→ Task goal: Please write out the data exactly, line by line.

:: Data below ::

0.5829], ["O", 0.8052, 0.8287, 0.6613], ["O", 0.3557, 0.995, 0.7316], ["O", 0.0732, 0.0352, 0.5002], ["Ti", 0.8531, 0.2635, 0.9134], ["O", 0.3318, 0.0891, 0.8228], ["O", 0.1766, 0.2019, 0.7705], ["Ti", 0.665, 0.7358, 0.9145], ["Ti", 0.326, 0.2531, 0.6456], ["Ti", 0.3655, 0.3734, 0.9167], ["O", 0.7585, 0.7176, 0.7419], ["O", 0.5963, 0.0294, 0.6742], ["O", 0.3029, 0.3072, 0.8519]]}, "definitions": "The barrier for holes is the channel's valence edge less the insulator's, and that for electrons is the insulator's conduction edge less the channel's. By our own rule, the glass's valence edge passes over one filled level for every 20 anions, which in oxides usually puts it 0.2 to 0.7 eV under the highest, and with nitrogen can put it further. Its conduction edge passes over up to as many empty levels that are spread over fewer than ten atoms.", "run_times": ["r²SCAN and HSE06 on the channel's crystal in our DFT code (8 atoms): 85 s on 16 vCPUs (Intel Xeon).", "melt, quench and vibrations of the glass with PET-MAD, 6 runs (105 atoms): 2,094 to 2,647 s each on 4 vCPUs (AMD EPYC).", "r²SCAN relaxation of the glass in our DFT code, 6 runs (105 atoms): 173 to 1,359 s each on 16 vCPUs (AMD EPYC, Intel Xeon).", "levels of the glass in our DFT code, once with HSE06 and twice with dielectric-dependent PBE0, 6 runs (105 atoms): 289 to 811 s each on 16 vCPUs (AMD EPYC, Intel Xeon).", "melt and quench of the insulator on the channel with PET-MAD, 10 runs (233 atoms): 1,089 to 1,307 s each on 16 vCPUs (AMD EPYC).", "r²SCAN relaxation of the stack in our DFT code, 10 runs (233 atoms): 223 to 897 s each on 16 vCPUs (AMD EPYC, Intel Xeon)."]}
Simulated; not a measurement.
{"material": "amorphous Be₂Y₂O₅ on monolayer MoS₂", "family": "amorphous insulators on monolayer channels", "design": {"channel": "MoS2", "host": "Be", "guest": "Y", "share": 0.5, "nitrogen": 0}, "what": "one periodic stack of amorphous Be₂Y₂O₅ and monolayer MoS₂, with two interfaces", "formula": "Be28Mo12Y28H8O74S24", "method": "A stack is periodic, with one perfect trigonal prismatic sheet of 12 formula units between the two faces of a film of the insulator. The film was melted and quenched alone by the learned potential PET-MAD, with every mass set to 25 u, and four hydrogens on each face, which extra anions balance (two H₂O in an oxide). Restraints kept it within 21 Å, the anions apart, and each hydrogen on an anion near its face. That potential, with D3's dispersion, laid the sheet on the film and set the stack's height. Then r²SCAN+rVV10 relaxed its atoms for up to about eight steps at Γ, and r²SCAN at one other k-point lined up the sheet and the film's middle by the potentials at their atoms. The insulator's edges are medians over 6 cells of the glass alone, which PET-MAD quenched and r²SCAN relaxed. They are from PBE0 with 1/ε∞ of exact exchange, in one snapshot of PET-MAD's zero-point and 300 K vibrations. The sheet is cut from the 2H crystal, as r²SCAN+rVV10 relaxes that. Its edges are the free sheet's in HSE06, each moved as spin–orbit coupling moves r²SCAN's. The code is our DFT code, but for the crystal, the spin–orbit shifts and the glass's ε∞, which are VASP's.", "check_against_measurements": {"summary": "This method failed its check, against 20 barriers for holes by photoemission on MoS₂ and WS₂ of one or more layers. A change of insulator was 1.31 eV off (root mean square), where 0.5 was allowed and predicting no change gives 1.28. The values were 1.0 eV off, and the worst, one each of TiO₂ and ZnO, 2.5 eV. Three changes of channel on silica were 0.95 eV off, against 0.57. Six conduction edges by internal photoemission were from 0.4 eV too low to 1.4 eV too high. These figures are from before hydrogen was tethered to the anions in the melt. The channel's gap, which the barrier for electrons subtracts, is unchecked, as are the density, the permittivity and the bonds.", "properties": {}}, "caveats": ["The barriers rest on the dipoles of the film's faces, which the potential and the assumed amount of hydrogen set, and the standard errors leave that out. The potential feels no long-range field, and nothing keeps a film unpolarised. So a stack's barriers are for the film's middle, between faces whose own can differ by 2 eV. An insulator that is grown on a sheet may meet it quite differently, and its screening of the sheet's gap isn't included.", "A stack has a gap if r²SCAN gives it over 0.3 eV at its one k-point. The others are averaged in, and the mean is unsound if they are the majority.", "By our own rule, a cell is partly crystallised if its cations' strongest Bragg peak is over half a perfect crystal's. Glassy ones have 0.15 to 0.4 of it, and some lie between.", "The hybrid's gaps of these glasses can miss those of real films by about 2 eV either way. Silica's is 9.9 eV against a measured 8.9 (Afanas'ev and Stesmans, 2000).", "The quick quench leaves defects in some films, such as molecules of water, or silicon with under four anions."], "this_stack": {"electron_barrier_ev": 3.613, "hole_barrier_ev": 0.878, "r2scan_gap_at_one_k_point_ev": 1.604}, "mean_of_all_stacks": {"electron_barrier_ev": 3.747, "hole_barrier_ev": 0.743, "percent_with_a_gap": 100.0}, "partly_crystallised": false, "strongest_bragg_peak_of_the_cations": 0.202, "closest_pair_across_without_hydrogen": {"atoms": "S–Be", "angstrom": 2.47}, "hydrogens_on_no_anion": 0, "oxygens_with_two_or_more_hydrogens": 0, "quench_ps": 14.7, "structure_from_learned_potential":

:::

→ Written answer:
0.5829], ["O", 0.8052, 0.8287, 0.6613], ["O", 0.3557, 0.995, 0.7316], ["O", 0.0732, 0.0352, 0.5002], ["Ti", 0.8531, 0.2635, 0.9134], ["O", 0.3318, 0.0891, 0.8228], ["O", 0.1766, 0.2019, 0.7705], ["Ti", 0.665, 0.7358, 0.9145], ["Ti", 0.326, 0.2531, 0.6456], ["Ti", 0.3655, 0.3734, 0.9167], ["O", 0.7585, 0.7176, 0.7419], ["O", 0.5963, 0.0294, 0.6742], ["O", 0.3029, 0.3072, 0.8519]]}, "definitions": "The barrier for holes is the channel's valence edge less the insulator's, and that for electrons is the insulator's conduction edge less the channel's. By our own rule, the glass's valence edge passes over one filled level for every 20 anions, which in oxides usually puts it 0.2 to 0.7 eV under the highest, and with nitrogen can put it further. Its conduction edge passes over up to as many empty levels that are spread over fewer than ten atoms.", "run_times": ["r²SCAN and HSE06 on the channel's crystal in our DFT code (8 atoms): 85 s on 16 vCPUs (Intel Xeon).", "melt, quench and vibrations of the glass with PET-MAD, 6 runs (105 atoms): 2,094 to 2,647 s each on 4 vCPUs (AMD EPYC).", "r²SCAN relaxation of the glass in our DFT code, 6 runs (105 atoms): 173 to 1,359 s each on 16 vCPUs (AMD EPYC, Intel Xeon).", "levels of the glass in our DFT code, once with HSE06 and twice with dielectric-dependent PBE0, 6 runs (105 atoms): 289 to 811 s each on 16 vCPUs (AMD EPYC, Intel Xeon).", "melt and quench of the insulator on the channel with PET-MAD, 10 runs (233 atoms): 1,089 to 1,307 s each on 16 vCPUs (AMD EPYC).", "r²SCAN relaxation of the stack in our DFT code, 10 runs (233 atoms): 223 to 897 s each on 16 vCPUs (AMD EPYC, Intel Xeon)."]}
Simulated; not a measurement.
{"material": "amorphous Be₂Y₂O₅ on monolayer MoS₂", "family": "amorphous insulators on monolayer channels", "design": {"channel": "MoS2", "host": "Be", "guest": "Y", "share": 0.5, "nitrogen": 0}, "what": "one periodic stack of amorphous Be₂Y₂O₅ and monolayer MoS₂, with two interfaces", "formula": "Be28Mo12Y28H8O74S24", "method": "A stack is periodic, with one perfect trigonal prismatic sheet of 12 formula units between the two faces of a film of the insulator. The film was melted and quenched alone by the learned potential PET-MAD, with every mass set to 25 u, and four hydrogens on each face, which extra anions balance (two H₂O in an oxide). Restraints kept it within 21 Å, the anions apart, and each hydrogen on an anion near its face. That potential, with D3's dispersion, laid the sheet on the film and set the stack's height. Then r²SCAN+rVV10 relaxed its atoms for up to about eight steps at Γ, and r²SCAN at one other k-point lined up the sheet and the film's middle by the potentials at their atoms. The insulator's edges are medians over 6 cells of the glass alone, which PET-MAD quenched and r²SCAN relaxed. They are from PBE0 with 1/ε∞ of exact exchange, in one snapshot of PET-MAD's zero-point and 300 K vibrations. The sheet is cut from the 2H crystal, as r²SCAN+rVV10 relaxes that. Its edges are the free sheet's in HSE06, each moved as spin–orbit coupling moves r²SCAN's. The code is our DFT code, but for the crystal, the spin–orbit shifts and the glass's ε∞, which are VASP's.", "check_against_measurements": {"summary": "This method failed its check, against 20 barriers for holes by photoemission on MoS₂ and WS₂ of one or more layers. A change of insulator was 1.31 eV off (root mean square), where 0.5 was allowed and predicting no change gives 1.28. The values were 1.0 eV off, and the worst, one each of TiO₂ and ZnO, 2.5 eV. Three changes of channel on silica were 0.95 eV off, against 0.57. Six conduction edges by internal photoemission were from 0.4 eV too low to 1.4 eV too high. These figures are from before hydrogen was tethered to the anions in the melt. The channel's gap, which the barrier for electrons subtracts, is unchecked, as are the density, the permittivity and the bonds.", "properties": {}}, "caveats": ["The barriers rest on the dipoles of the film's faces, which the potential and the assumed amount of hydrogen set, and the standard errors leave that out. The potential feels no long-range field, and nothing keeps a film unpolarised. So a stack's barriers are for the film's middle, between faces whose own can differ by 2 eV. An insulator that is grown on a sheet may meet it quite differently, and its screening of the sheet's gap isn't included.", "A stack has a gap if r²SCAN gives it over 0.3 eV at its one k-point. The others are averaged in, and the mean is unsound if they are the majority.", "By our own rule, a cell is partly crystallised if its cations' strongest Bragg peak is over half a perfect crystal's. Glassy ones have 0.15 to 0.4 of it, and some lie between.", "The hybrid's gaps of these glasses can miss those of real films by about 2 eV either way. Silica's is 9.9 eV against a measured 8.9 (Afanas'ev and Stesmans, 2000).", "The quick quench leaves defects in some films, such as molecules of water, or silicon with under four anions."], "this_stack": {"electron_barrier_ev": 3.613, "hole_barrier_ev": 0.878, "r2scan_gap_at_one_k_point_ev": 1.604}, "mean_of_all_stacks": {"electron_barrier_ev": 3.747, "hole_barrier_ev": 0.743, "percent_with_a_gap": 100.0}, "partly_crystallised": false, "strongest_bragg_peak_of_the_cations": 0.202, "closest_pair_across_without_hydrogen": {"atoms": "S–Be", "angstrom": 2.47}, "hydrogens_on_no_anion": 0, "oxygens_with_two_or_more_hydrogens": 0, "quench_ps": 14.7, "structure_from_learned_potential":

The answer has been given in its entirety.